The Air Power Museum Acquires Rare Super Chipmunk

Airplane Was At One Time Owned By Harold Krier

The Air Power Museum Inc (APM) proudly announces the addition of a rare and historic DeHavilland Super Chipmunk, once owned by airshow great, Harold Krier, to its collection. Since 1946 several nations have used Chipmunks for training military pilots, but this two-seat aerobatic trainer, N6311V, was designed to be the first monoplane to represent the USA in world aerobatic competition.

Krier had served as a flight engineer on bombers during WWII and afterwards he learned to fly and fell in love with aerobatics. By the mid-1950s Harold was performing in a clipped-wing Cub and later in a modified Great Lakes biplane plus a biplane of his own design, the Krier Kraft. Think of it as a cross between the Great Lakes and a Bucker Jungmeister. With an introduction from his friend and fellow airshow pilot, Frank Price, Harold Krier toured the country in Bill Sweet’s National Airshow, where he remained until his death in a test flight accident in 1971.

The post-war period brought rapid innovation in all aspects of aviation, including aerobatic competition, thanks in part to Antique Airplane Association (AAA) & APM founder, Robert Taylor. Harold Krier claimed top prizes in the AAA Aerobatic Championships in 1958 through 1960, with the trophy retired in his name in 1966, the same year the Chipmunk appeared with the US team in international competition in Moscow.  

Harold realized that to compete internationally, he needed a slick monoplane.  Enter the Chipmunk…with serious modifications.

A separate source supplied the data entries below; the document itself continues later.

DFT results

Q: What does DFT (r2SCAN) give for As1 Mg1 Na1 O4 in I$\bar{4}$, No. 82?
A: The volume is 15 Å3/atom.

Q: What does HSE06+D3 give for 1T-platinum(IV) sulfide?
A: The volume is 18 Å3/atom.
Measurements on PtS2 (P-3m1) find a volume of 18.26 Å³/atom (diffraction).

Q: What does PET-OMAD-S (machine-learned potential) give for Ca1 F4 Hg1 in P4/mmm, No. 123?
A: The volume is 14 Å3/atom.

Q: What does SevenNet-0 (machine-learned potential) give for O3 P1 Sc1 in R3m, No. 160?
A: The volume is 14 Å3/atom.

Q: What does HSEsol give for Cd1 Na1 P1 in F$\bar{4}$3m, No. 216?
A: The volume is 21 Å3/atom.

Task: estimate the DFT-PBEsol result for ordered PtS$_{0.5}$Se$_{0.5}$ in P$\bar{4}$m2, No. 115.
Answer: volume 20 Å3/atom

Task: estimate the DFT-PBEsol result for double perovskite tricalcium tungstate (+2.4% biaxial strain in the (100) plane).
Answer: volume 13 Å3/atom
In experiments on unstrained Ca3WO6 (P21/c), the volume is 12.91 Å³/atom (diffraction).

Task: estimate the DFT (r2SCAN) result for Ge3 Ni2 Pd1 Ti3 in Amm2, No. 38.
Answer: volume 14 Å3/atom

Q: What does DFT (r2SCAN) give for wurtzite BAs in P63mc (at 4 GPa)?
A: The volume is 13 Å3/atom.
In experiments on BAs (F-43m) at ambient pressure, the volume is 13.63 Å³/atom (diffraction).

Q: What does PBE0 give for As5 B1 Ga4 in R3m, No. 160 (+0.5% uniaxial strain along [11-20])?
A: The volume is 21 Å3/atom.

Task: estimate the DFT-PBEsol result for Ag3 Ca1 In1 Sr1 in Cm, No. 8.
Answer: volume 24 Å3/atom

Task: estimate the DFT (LDA) result for Mg1 Na1 Sb1 in P4/nmm, No. 129.
Answer: volume 26 Å3/atom
When it is measured, the volume is 27.57 Å³/atom (diffraction).

Task: estimate the SevenNet-0 (machine-learned potential) result for ordered Ta$_{0.25}$Nb$_{0.75}$CoSi in P$\bar{4}$3m, No. 215.
Answer: volume 15 Å3/atom

Task: estimate the PET-MAD-S 1.6 (machine-learned potential) result for ordered PbZnSe$_{0.5}$S$_{0.5}$Te in Pm, No. 6.
Answer: volume 29 Å3/atom

Task: estimate the DFT (LDA) result for anhydrite II (calcium sulphate).
Answer: volume 12 Å3/atom
Experimentally, it has a volume of 12.71 Å³/atom (diffraction).

Task: estimate the MACE-MPA-0 (machine-learned potential) result for C4 Si1 Ta1 Zr2 in P3m1, No. 156.
Answer: volume 14 Å3/atom

Q: What does WC give for Lu2 S2 Se1 in Immm, No. 71?
A: The volume is 25 Å3/atom.

Task: estimate the DFT (LDA) result for Ca2 O5 Zn3 in R3m, No. 160.
Answer: volume 13 Å3/atom

Q: What does vdW-DF2 give for palladium ditelluride in P$\bar{3}$m1, No. 164?
A: The volume is 30 Å3/atom.
Measurements on it find a volume of 23.90 Å³/atom (113 K, diffraction).

Task: estimate the HISS result for Ag1 Al4 in R$\bar{3}$m, No. 166.
Answer: volume 16 Å3/atom

Q: What does MACE-MPA-0 (machine-learned potential) give for In2 O6 Sn1 Zn1 in R3, No. 146?
A: The volume is 13 Å3/atom.

Q: What does DFT-PBEsol give for B2 Co3 La1 in P6/mmm, No. 191?
A: The volume is 11 Å3/atom.

Q: What does hybrid DFT (HSE06) give for Al3 Co2 Ni1 in C2/m, No. 12 (-3% biaxial strain in the (001) plane)?
A: The volume is 11 Å3/atom.

Q: What does vdW-DF-cx give for VRu2Si in Fm-3m (at 10 GPa) (remark: not the ground state)?
A: The volume is 12 Å3/atom.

Harold clipped and metalized the Chipmunk’s wings, lengthened the ailerons, redesigned the tail, beefed up the airframe and hung a 200-hp Ranger engine on the nose. Thus, the first aerobatic monoplane to represent the USA in international competition was born, and the innovations in Krier’s Super Chipmunk set the standard for most future competition monoplanes. Considering the huge amount of engineering that went into creating the Super Chipmunk, it’s a credit to Krier’s love of aerobatics that he gave away all the modification data to anyone who wanted to copy it. Art Scholl and Skip Volk gladly took up his offer and kept the Super Chipmunk in the game long after Harold’s death at age 49.

Given this airplane’s history, it’s easy to see why APM is so pleased to receive the gift of Harold Krier’s Super Chipmunk from Todd and Jo Peterson (well known aerobatic & airshow pilots in their own right) of El Dorado, KS. The Chipmunk and related artifacts/memorabilia will eventually be displayed, along with Frank Price’s Great Lakes biplane (The first US entrant in the modern world aerobatic contest 1960), which was donated to the APM in 1984 by then Christiansen Industries Pitts test pilot Mel Baron, and is currently on display in the main museum hangar.

These two aircraft along with the APM’s collection of Duane Cole’s personal memorabilia, will form the centerpiece of the future Earl Adkisson hangar at the APM.

A major fundraising effort to both restore the Great Lakes to flying condition, plus build the foundation for and reassemble the Adkisson hangar will be announced in the next couple of weeks.

We feel honored the Peterson’s have chosen the APM to display this historic aircraft, as well as continue to keep Harold Krier’s legacy to the aerobatic/airshow industry alive for future generations.